The depressing slide of far too many “Christian” universities into the morass of progressivism is well known and well documented. Anyone who thought that the bold theological foundations of such schools would immunize them against the temptation to compromise and capitulate to the spirit of the age paid no attention to the fact that Harvard University was founded to train ministers of the Gospel of Jesus.
Whether it’s a lack of prudence in faculty hires, an unwillingness to chasten and confront an attitude of spiritual rebellion that rises up on campus, the exchange of a transformative eternal focus for a worldly social justice politics, the need or perceived need of increased finances, or usually some combination of them all, sadly it’s only a matter of time before even the noblest of these institutions becomes Christian in name only.
Simply survey the landscape of America’s “Christian” colleges today and note how many refuse to affirm the Biblical view of human origin, Biblical sexual ethics, the Biblical principle of one race, the Biblical doctrine of Imago Dei in articulating the sanctity of human life.

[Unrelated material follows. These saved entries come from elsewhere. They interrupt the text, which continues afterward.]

Relaxed structures: amorphous Co70B25Ga5

A learned potential made each cell by melting and quenching, and DFT then relaxed it at 0 K.

A cell of the glass, with its volume free (25 B, 70 Co and 5 Ga atoms), relaxed in r2SCAN:
100
Lattice="9.8645 0 0 0 9.8645 0 0 0 9.8645" pbc="T T T"
Co 3.935 3.665 0.007
B 1.645 7.04 0.135
Co 8.512 1.049 0.226
B 9.334 3.937 0.163
B 5.737 2.942 0.321
B 0.443 5.564 0.288
B 0.634 0.709 0.427
Co 2.459 1.637 0.366
Co 3.636 7.403 0.391
B 5.674 9.047 0.603
Co 1.451 3.862 0.737
Co 1.682 8.933 0.744
Co 6.154 1.095 1.143
Co 7.635 3.204 1.051
B 4.334 2.067 1.206
Co 3.974 9.802 1.24
Ga 4.584 5.453 1.431
Co 9.803 7.208 1.422
Co 2.001 5.857 1.733
Ga 7.397 6.39 1.8
Co 7.433 8.913 1.774
Ga 9.853 2.31 1.877
Co 9.265 4.79 2.027
Co 9.65 9.694 2.038
B 3.013 8.223 2.15
Co 5.193 7.792 2.25
Co 5.665 3.348 2.389
Co 3.155 3.491 2.427
Co 2.014 0.831 2.608
Co 7.754 1.377 2.772
B 7.409 4.356 2.817
B 9.069 7.853 3.149
Co 4.322 1.564 3.158
Co 1.265 8.388 3.317
Co 1.134 3.669 3.371
Co 3.372 6.622 3.405
Co 5.918 9.714 3.374
Co 5.761 5.682 3.538
Ga 0.679 6.066 3.798
Co 7.121 7.676 3.911
Co 3.504 9.22 3.86
Co 8.605 3.207 4.068
Co 8.464 9.505 4.083
Co 0.29 1.258 4.216
B 6.594 4.069 4.423
Co 4.473 3.788 4.478
Co 8.091 5.568 4.498
Co 6.286 2.039 4.659
B 4.806 0.616 4.942
Co 2.713 1.694 4.917
Co 5.031 7.658 4.937
Co 2.43 4.776 4.991
B 8.134 1.454 5.116
B 4.205 5.827 5.14
B 1.069 2.86 5.165
Co 9.432 7.582 5.272
Co 2.407 7.577 5.372
Co 0.077 4.522 5.686
Co 6.605 9.503 5.682
B 7.473 7.225 5.79
Co 1.477 9.655 5.782
B 5.747 3.45 6.041
Co 6.074 5.558 6.12
Co 7.694 3.77 6.222
Co 9.033 0.064 6.273
Co 3.884 9.337 6.329
Co 4.527 1.95 6.504
Co 9.578 2.267 6.602
Co 3.989 4.479 6.797
Co 1.391 6.115 6.765
Co 1.964 3.34 6.893
B 0.479 8.179 6.941
Co 7.031 1.612 6.98
Co 8.552 5.911 6.991
Co 3.834 6.78 7.072
Ga 5.988 7.727 7.302
B 5.442 0.331 7.363
Co 8.282 8.216 7.521
Co 2.45 1.069 7.62
B 3.645 2.897 8.041
B 7.065 5.003 7.984
B 8.588 1.077 8.103
Co 5.768 3.449 8.127
Co 2.244 8.201 8.087
Co 0.373 4.535 8.25
Co 0.378 9.707 8.397
Co 8.188 3.256 8.508
Co 0.214 6.987 8.626
Co 5.151 5.703 8.735
Co 4.527 8.853 8.703
Co 6.773 9.785 8.809
Co 0.482 2.206 8.892
B 2.173 3.309 8.882
Co 2.543 5.553 8.909
Co 4.669 1.391 9.009
B 6.831 1.93 9.185
B 2.894 9.78 9.273
Co 8.248 5.639 9.498
Co 6.458 7.414 9.68
Co 8.687 8.526 9.781

A cell of the glass, with its volume free (25 B, 70 Co and 5 Ga atoms), relaxed in r2SCAN:
100
Lattice="9.8662 0 0 0 9.8662 0 0 0 9.8662" pbc="T T T"
Co 7.689 1.72 0
Co 3.997 0.386 0.101
Co 2.117 2.069 0.139
Co 1.913 4.506 0.177
Co 4.151 3.552 0.517
Co 7.415 8.005 0.634
B 5.294 8.666 0.807
Co 0.097 0.94 0.873
Co 7.912 4.131 0.948
Co 3.373 7.86 0.905
B 1.913 6.394 1.037
B 8.234 9.816 0.987
Co 5.667 5.225 1.09
Co 9.77 5.884 1.148
Co 9.828 8.375 1.233
Co 0.28 3.26 1.387
B 7.512 6.14 1.376
Co 6.05 2.618 1.627
Co 2.075 9.805 1.638
Co 6.346 0.229 1.702
B 2.368 3.532 1.879
Co 3.669 1.852 2.034
B 1.568 1.892 2.261
Co 3.278 5.455 2.308
Co 5.865 7.38 2.324
Ga 8.238 1.971 2.447
Co 4.247 9.418 2.569
B 8.969 4.383 2.656
Co 1.486 7.356 2.768
Ga 7.842 8.865 3.017
Co 1.011 4.932 3.078
Co 7.046 5.104 3.085
Co 8.787 6.696 3.133
Co 0.153 0.061 3.175
Co 4.841 3.762 3.231
B 5.111 5.79 3.302
B 2.488 8.934 3.431
Ga 5.484 1.427 3.671
Co 3.84 7.464 3.835
Co 2.375 0.965 3.891
Co 0.292 2.634 3.873
Co 2.685 3.316 3.908
B 2.267 6.135 4.182
Co 5.861 9.064 4.425
Co 7.058 3.113 4.543
Co 8.97 4.611 4.629
B 5.828 4.781 4.693
Co 8.195 1.046 4.762
Co 6.281 6.802 4.815
B 0.347 0.957 4.977
Co 3.88 5.307 4.97
Co 0.46 6.636 4.985
Co 1.233 8.933 5.022
B 3.74 1.972 5.148
B 8.28 6.403 5.22
Co 8.638 8.447 5.18
Co 1.397 4.53 5.501
B 4.599 7.889 5.635
Co 3.621 9.684 5.837
B 7.171 9.653 5.867
Co 5.719 1.214 5.984
Co 1.794 1.95 5.995
B 3.057 3.547 6.019
Co 2.683 7.26 6.077
Co 5.025 3.538 6.199
Co 9.174 2.839 6.259
Co 7.081 4.83 6.292
B 6.923 2.743 6.537
Co 0.082 0.37 6.849
B 3.967 1.769 6.863
B 1.293 6.011 6.911
Co 5.113 6.381 6.88
B 1.918 9.139 6.903
Co 9.283 5.348 7.045
Co 7.564 7.037 6.977
Co 0.339 7.84 7.032
Co 5.817 8.78 6.966
B 8.254 8.934 7.127
Co 7.678 1.095 7.441
Co 3.128 5.237 7.357
Co 1.243 3.683 7.677
B 4.626 0.341 7.802
Co 2.579 0.843 7.966
Co 3.558 8.306 8.129
Co 3.382 3.135 8.267
Co 7.732 3.481 8.251
Co 5.586 2.165 8.356
Co 5.351 4.632 8.391
B 7.219 8.238 8.503
Co 9.829 1.974 8.607
Co 1.619 6.639 8.861
Ga 9.193 7.094 9.022
Co 8.794 9.492 8.97
Co 7.33 5.713 9.094
Co 5.495 7.246 9.135
Co 9.595 4.45 9.165
Ga 1.393 9.143 9.235
Co 6.178 9.799 9.17
Co 3.733 5.853 9.602
B 6.321 3.516 9.767

A cell of the glass, with its volume free (25 B, 70 Co and 5 Ga atoms), relaxed in r2SCAN:
100
Lattice="9.868 0 0 0 9.868 0 0 0 9.868" pbc="T T T"
Co 2.461 0.199 0.274
Co 0.104 3.737 0.3
Co 1.711 7.677 0.327
Co 6.546 8.675 0.315
Co 3.941 6.4 0.427
Co 3.981 3.812 0.478
Co 7.621 2.729 0.69
B 6.102 4.131 0.86
B 6.158 0.843 0.972
B 1.361 1.701 1.046
Co 6.345 6.253 1.109
B 3.279 1.967 1.205
Co 8.318 5.021 1.169
B 3.556 8.25 1.186
Co 7.953 0.463 1.682
B 2.765 5.26 1.663
Co 8.649 7.512 1.709
Co 0.412 9.729 1.74
Co 4.455 0.054 1.75
Co 0.723 5.805 1.776
Co 1.949 3.446 1.911
Co 5.371 2.412 1.952
Co 9.622 2.235 2.105
B 2.242 8.967 2.104
B 0.766 7.823 2.346
B 7.048 8.498 2.258
Co 5.073 7.635 2.44
Co 4.628 5.053 2.541
Co 2.737 7.085 2.63
Co 2.393 1.053 2.775
Ga 7.255 3.669 2.874
B 8.393 5.857 2.905
Co 9.691 4.285 3.299
Co 6.101 9.593 3.525
B 0.375 0.873 3.556
B 4.424 1.01 3.585
Co 3.765 2.997 3.731
Co 2.23 5.025 3.687
Co 8.663 9.235 3.746
Co 7.048 7.132 3.788
Co 9.751 6.856 3.997
Co 1.265 8.996 3.98
Co 3.701 8.962 4.04
Co 8.584 1.877 4.153
Co 1.278 2.702 4.241
Co 6.015 2.096 4.276
Co 4.44 6.44 4.527
Co 5.745 4.503 4.653
B 7.305 0.578 4.785
Co 8.083 5.158 4.817
B 5.481 8.125 4.757
B 7.423 3.234 5.076
Ga 2.197 7.049 5.126
Co 2.906 1.122 5.168
Ga 0.741 4.921 5.537
Ga 3.37 4.479 5.645
B 8.241 7.066 5.57
Co 5.141 0.392 5.688
Co 0.472 0.89 5.665
Co 7.131 8.767 5.761
Co 9.659 8.446 5.872
Co 9.237 3.12 6.035
Co 6.348 6.434 6.182
Co 4.78 2.709 6.319
Co 2.194 9.004 6.286
Co 7.133 1.652 6.48
Co 4.421 8.128 6.512
Co 7.076 4.134 6.743
Co 2.099 2.598 6.76
B 4.411 6.131 6.835
Co 8.964 5.757 7.019
Co 8.762 0.223 7.446
B 0.175 2.086 7.542
Co 3.592 0.665 7.58
B 5.498 1.476 7.743
B 5.619 5.11 7.655
Co 7.947 7.737 7.828
Co 6.025 9.351 7.778
Co 0.729 4.117 7.943
B 1.056 6.066 7.925
Co 0.602 7.991 7.902
Co 1.246 0.521 7.981
Co 3.696 4.574 8.029
Co 2.855 6.894 7.991
B 3.965 2.589 8.168
Co 8.38 3.005 8.305
B 2.421 8.812 8.343
Co 5.664 6.99 8.562
Co 5.849 3.294 8.69
Co 7.41 5.218 8.861
Co 7.136 1.032 9.063
Co 2.209 2.518 9.198
Co 4.221 8.698 9.237
Co 9.592 6.237 9.417
B 5.338 5.143 9.474
Co 4.642 1.349 9.638
Co 9.661 1.436 9.614
Co 1.968 5.206 9.647
Ga 9.107 8.958 9.642
B 7.724 7.022 9.74

A cell of the glass, with its volume free (25 B, 70 Co and 5 Ga atoms), relaxed in r2SCAN:
100
Lattice="9.8747 0 0 0 9.8747 0 0 0 9.8747" pbc="T T T"
Ga 3.505 8.885 0.147
Co 8.989 0.699 0.229
B 4.904 2.046 0.176
Co 9.595 4.467 0.309
Co 8.431 6.536 0.263
Co 6.848 4.812 0.585
Co 4.85 6.506 0.74
Co 2.178 6.927 0.659
Co 0.919 2.37 0.817
B 3.274 5.211 0.752
Co 1.575 0.072 0.933
B 0.35 6.442 0.998
Co 6.683 0.824 1.248
Co 8.24 2.699 1.368
Co 4.107 0.85 1.576
Co 3.309 3.308 1.665
Co 5.443 8.722 1.657
B 5.098 4.867 1.85
B 8.231 9.573 1.772
Co 5.677 2.911 1.924
B 8.452 4.631 1.92
Co 1.49 4.831 1.884
B 2.287 1.516 2.092
B 0.035 3.52 2.127
Co 0.107 8.394 2.052
Ga 7.385 7.372 2.166
Co 2.928 8.427 2.394
B 1.349 6.731 2.505
Co 9.584 1.031 2.675
Co 3.369 6.012 2.682
B 5.611 1.063 2.987
Co 6.938 5.093 3.046
Co 9.323 6.07 2.965
Co 1.441 2.773 3.375
Co 7.357 2.004 3.482
B 2.82 4.241 3.518
Co 7.074 9.48 3.47
Co 3.778 1.995 3.601
Co 5.389 7.106 3.554
Co 1.877 0.194 3.7
Co 9.046 3.623 3.821
Co 4.816 4.235 3.842
Co 4.529 9.579 3.916
B 3.561 7.574 4.02
Co 1.594 7.538 4.309
Ga 9.284 8.906 4.384
Co 1.151 5.101 4.473
Co 7.584 7.022 4.549
B 8.737 5.326 4.812
B 5.918 5.6 4.887
B 5.996 8.623 4.913
Co 7.003 3.789 4.988
Co 0.046 1.463 5.119
Co 3.499 5.856 5.129
Co 5.392 2.131 5.28
B 1.025 3.204 5.334
Co 3.008 3.41 5.339
Co 7.555 1.063 5.601
Co 3.543 8.501 5.729
Co 1.186 9.29 5.909
Ga 3.153 1.046 5.975
Co 9.732 6.763 5.988
Co 5.684 7.164 6.192
Co 7.608 8.725 6.208
Co 9.301 3.846 6.305
Co 7.464 5.641 6.451
Co 5.185 4.649 6.618
Co 5.417 9.796 6.569
B 8.858 1.919 6.823
Co 1.62 4.865 6.781
Co 2.12 7.139 6.816
B 4.043 6.384 6.926
Co 7.135 3.029 7.115
Co 1.251 2.24 7.238
Co 9.598 0.182 7.601
B 0.532 8.121 7.554
Co 5.127 2.03 7.707
Ga 3.335 3.488 7.656
Co 7.375 0.699 8.02
Co 8.401 7.48 7.963
Co 4.254 8.054 7.988
B 6.366 8.499 7.972
Co 2.193 9.648 8.061
B 0.329 4.2 8.156
B 6.276 4.336 8.414
Co 8.242 4.882 8.394
Co 6.169 6.387 8.526
Co 3.26 5.868 8.628
Co 0.619 6.198 8.65
Co 9.164 2.548 8.678
B 2.084 7.689 8.706
B 0.912 1.078 9.037
Co 5.371 0.212 9.174
Co 2.967 1.751 9.415
Co 1.949 4.075 9.438
Co 6.741 2.574 9.451
Co 0.202 8.448 9.507
Co 4.666 4.028 9.614
B 5.628 8.071 9.558
Co 7.5 8.724 9.861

It would be comical if it weren’t so devastatingly sad. Because remember, these are not secular campuses preaching secular values. These are supposed Christian institutions wrapping new age humanism in Christian language, misleading countless young minds. If you wonder why Jesus takes such a harsh stance between those who are “lukewarm,” look no further than what these campuses are doing.
And that’s why I was so excited to see what an underground group of Biblical minds are doing on the campus of Taylor University. Taylor is a small liberal arts Christian college in tiny Upland, Indiana, best known for either its bizarre “Silent Night” basketball tradition and the legendary Ivanhoe’s ice cream wonderland that exists right across the street from campus. But if a group of Biblical minds at Taylor have their way, the school will be known for something else – a resurgent Christianity on a drifting campus.
The first edition of “Excalibur” has been distributed around campus courtesy of a group calling themselves the Taylor University conservative underground. But this isn’t just political conservatism. This is Biblical Christianity they are talking about reviving. They defined their purpose this way:
“We are Taylor University faculty, staff, and students who heartily affirm the historic orthodox theological doctrines, as expressed in the Apostles creed and other classic ecumenical Christian creeds. We also believe, among other things, (1) that the traditional view of marriage as a monogamous covenant between one man and one woman is the only reasonable Christian position, (2) that a creationist view of human origins deserves better representation at a Christian college such as ours, (3) that the sanctity of human life…[is] essential.”
And if you don’t take my word for what has happened and is happening at our Christian schools, leaving you curious why these Excalibur organizers would feel the need to affirm what should be an obvious common sense expectation at a Christian school, they explain:
“While the values expressed here warrant consistent and explicit expression in the Taylor community, in recent times this has been done inadequately across campus, whether in classrooms, the chapel program, faculty publications, or by invited speakers on campus. Moreover, we perceive a growing trend on campus of opinions opposing and undermining the above commitments, including permissivist views of human sexuality, hostility toward creationist perspectives, rejection of the rule of law, and uncritical endorsement of liberal-progressive ideals (e.g., in the form of Marxist-inspired critical race theory).”
The first publication of Excalibur included an incredibly well-written exposé on the Marxist foundations of “social justice” movements like the one currently attempting to hijack Christianity in America (particularly on college campuses), as well as a profound explanation of the true nature of Imago Dei and how it sets the Christian worldview apart.
In other words, Excalibur seems dedicated to voicing precisely what Taylor University and every other university bearing the name of Christ should be teaching, affirming, and reinforcing in every classroom, every discussion, every chapel, and through every speaker.
Hats off to these reformers, and may their vision spread to a Christian campus culture in America that desperately needs it.